First Days in India

I made it to India! I will be here for 10 weeks, working for Human Rights Law Network in Delhi, thanks to the PHRGE Fellowship. Today is only my second day here, but my first impressions are good so far.

First of all, I don’t feel nearly as much like a zoo animal as I did when I studied in Beijing, China. As a 6 foot tall white female, I was gawked at, pointed at and even chased down the street with cameras. Here, I am certainly getting some surprised looks, but luckily it has not been too intense.

Transportation has been exciting… Exiting the airport, I was an easy target for an attempted taxi scam. But luckily I was advised by former PHRGE fellows on how to get a legit taxi for a reasonable fixed price. When I declined the five men who immediately swarmed around me, whisked my bags into their car and reluctantly answered my request to know the price before I got in (which was almost 10 times the amount of a fixed price taxi), they nicely gave me my bags back and said “your money, your decision” with a smile.

The driver who finally took me to my new house had only a vague idea of where we were going and had to ask about 20 different people along the way how to get there through these crazy streets. Those silly white lines on the road mean nothing and my land lady says there really are no road rules. The streets are jam-packed with buses, cars, taxis, auto rickshaws, bicycle rickshaws, motorcycles, bicycles and pedestrians. And there is constant honking. While honking at home generally means “move it slow poke” or “watch out,” here it seems to have many more meanings: I’m turning right, I’m turning left, you’re about to crash into me, move out of the way, don’t pull into my lane, don’t cross in front of me, or I’m coming through at full speed no matter how slow you cross the street. Riding in an open air auto rickshaw with no seat belts makes this pretty exciting.
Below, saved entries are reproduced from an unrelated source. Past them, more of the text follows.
{"compound": "Sr2PdO3 (001)", "space_group": "Immm, No. 71", "system": "12.7 Å slab", "method": "rev-vdW-DF2", "ionization potential [eV]": 3.11}
{"compound": "Pt2SSeTe2", "space_group": "P3m1, No. 156", "system": "nanosheet, 1 monolayer", "method": "GGA-PBEsol", "remark": "doubtful", "ionization potential [eV]": 4.81}
{"compound": "Cs2TiPCl", "space_group": "P-6m2", "system": "(11-20) surface, 4.3 Å film", "method": "r²SCAN", "ionization potential [eV]": 2.95}
{"compound": "WS2", "system": "neutral S vacancy in a sheet, 36-atom cell", "method": "HSE06", "ionization potential [eV]": 6.11}
{"compound": "Hf2ZrSe6", "system": "nanosheet", "method": "r²SCAN", "ionization potential [eV]": 5.79}
{"compound": "Sn3SSe5", "space_group": "Cm, No. 8", "system": "nanosheet, 1 monolayer", "method": "LDA", "remark": "doubtful", "ionization potential [eV]": 6.20}
{"compound": "1T-GeI2", "system": "nanosheet, layer count 4", "method": "rSCAN", "ionization potential [eV]": 6.02}
{"compound": "GaAl2Sb3 (11-20)", "space_group": "P3m1, No. 156", "system": "6.5 Å slab", "method": "SCAN", "ionization potential [eV]": 5.00}
{"compound": "Al5InAs6", "space_group": "Cm", "system": "(010) surface, 18.3 Å film", "method": "GGA-PBEsol", "ionization potential [eV]": 5.26}
{"compound": "SrZrO3", "space_group": "Pnma", "system": "(100) surface, 8.7 Å film", "method": "HSE06@PBE", "ionization potential [eV]": 7.02}
{"compound": "BaAg2SnSe4 (001)", "space_group": "I222, No. 23", "system": "4.3 Å slab", "method": "GGA-PBE", "ionization potential [eV]": 5.56}
{"compound": "GaAs", "system": "(10-10) slab, thickness ~10 Å, Sb replacing the outermost As atoms", "method": "HSE06@PBE", "ionization potential [eV]": 4.41}
{"compound": "Ge5Si (11-20)", "space_group": "P3m1, No. 156", "system": "6.1 Å layer with hydrogen surface passivation", "method": "HSE06@PBE", "ionization potential [eV]": 5.04}
{"compound": "Cd3Zn2S5 (010)", "space_group": "Cm, No. 8", "system": "4.0 Å slab", "method": "GGA-PBEsol", "ionization potential [eV]": 6.10}
{"compound": "rock-salt KCl (110)", "space_group": "Fm-3m, No. 225", "system": "13.3 Å slab", "method": "rSCAN", "ionization potential [eV]": 6.13, "experimental value": "KCl (Fm-3m): ionisation energy = 8.72 eV (photoelectric threshold)"}
{"compound": "SnSSe", "space_group": "P63mc, No. 186", "system": "nanosheet, layer count 4", "method": "PBE+D3(BJ)", "remark": "doubtful", "ionization potential [eV]": 6.36}
{"compound": "vacancy-ordered double perovskite Cs2SnCl6", "space_group": "Fm-3m", "system": "(111) surface, 18.6 Å film", "method": "HSE06@PBE", "ionization potential [eV]": 7.88}
{"compound": "half-Heusler TiPtGe", "space_group": "F-43m", "system": "(110) surface, 8.4 Å film", "method": "GGA-PBEsol", "ionization potential [eV]": 4.29}
{"compound": "InGaAlAs3", "system": "(100) slab, approximately 8 Å in thickness, {100}-oriented in the parent tetragonal frame, phosphorus in place of the outermost arsenic", "method": "LDA", "ionization potential [eV]": 5.26}
{"compound": "MoSSe", "space_group": "Imm2, No. 44", "system": "nanosheet, layer count 2", "method": "vdW-DF2", "ionization potential [eV]": 5.38}
{"compound": "GaAlP2", "space_group": "Pmc21", "system": "(010) surface, 13.3 Å film", "method": "HSE06@PBE", "ionization potential [eV]": 5.88}
{"compound": "Ga2AlP3 (11-20)", "space_group": "P3m1, No. 156", "system": "7.7 Å slab", "method": "GGA-PBEsol", "ionization potential [eV]": 5.50}
{"compound": "PbCdS2 (10-10)", "space_group": "R-3m, No. 166", "system": "5.8 Å slab", "method": "PBE+D3(BJ)", "ionization potential [eV]": 5.02}
{"compound": "Al2CS (11-20)", "space_group": "R3m, No. 160", "system": "10.4 Å slab", "method": "r2SCAN+D3(BJ)", "ionization potential [eV]": 4.90}
{"compound": "InTe", "space_group": "P63/mmc, No. 194", "system": "nanosheet, layer count 3", "method": "HSE06@PBE", "ionization potential [eV]": 5.12}
{"compound": "GaAl2PAs2 (010)", "space_group": "Imm2, No. 44", "system": "12.0 Å slab", "method": "GGA-PBE", "ionization potential [eV]": 5.26}
{"compound": "CaH2 (110)", "space_group": "Fm-3m, No. 225", "system": "22.8 Å slab", "method": "GGA-PBEsol", "ionization potential [eV]": 2.56}
{"compound": "Sb4SSe2Te3", "space_group": "Cm, No. 8", "system": "nanosheet, layer count 3", "method": "r2SCAN+D4", "remark": "doubtful", "ionization potential [eV]": 5.18}
{"compound": "InGaP2 (11-20)", "space_group": "P3m1, No. 156", "system": "4.0 Å slab", "method": "HSE06@PBE", "ionization potential [eV]": 6.14}
{"compound": "rutile ZnF2 (110)", "system": "6.8 Å slab", "method": "TPSS", "ionization potential [eV]": 8.39}
{"compound": "beta-GaSe", "space_group": "P63/mmc", "system": "sheet, 1 layer", "method": "LDA", "ionization potential [eV]": 6.04, "experimental value": "GaSe (phase not stated): ionisation energy = 5.4 eV"}
{"compound": "HgCd2S2Se (11-20)", "space_group": "P3m1, No. 156", "system": "4.2 Å slab", "method": "GGA-PBEsol", "ionization potential [eV]": 5.72}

When I finally arrived, my new land lady quickly made me feel at home. I am staying with Mrs. Malik, a woman who several former fellows stayed with in the past and recommended. I am renting a nice room on the roof of her house and am very thankful for the air-conditioner, as it is over 100 degrees. However, she informed me that it should not run for more than 5 hours at a time or it will “burn”(?) She told me to wake up and turn it off at 2:30am and just use the fan to circulate all the cool air already produced. Hmmm. Well, since I was waking up every 1-2 hours anyway due to the lovely cold I caught the day before arriving in India, I followed instructions. But by 5am I couldn’t take it anymore and had to turn it back on.

Today I planned to go to the nearby market in hopes of finding an electrical adapter so I could recharge my American technology to stay connected to home. But because I am sick  and now have no voice and the market is full of small vendors who would likely be aggressive bargainers, my land lady hailed a rickshaw to take me instead to a big air-conditioned mall. Ah, much better than trying to avoid heat stroke. Luckily she gave me a quick tour of the neighborhood so that I could better direct my rickshaw driver coming home this time. Considering I can barely talk today, I was pleased with my first haggling experience and was able to convince a rickshaw driver to take me home for just 10 rupees (.18¢) more than my land lady had bargained to get me there. Not too shabby for the voiceless foreign girl.

I am excited to start my first day of work tomorrow and will hopefully meet other interns to join me in exploring our new surroundings.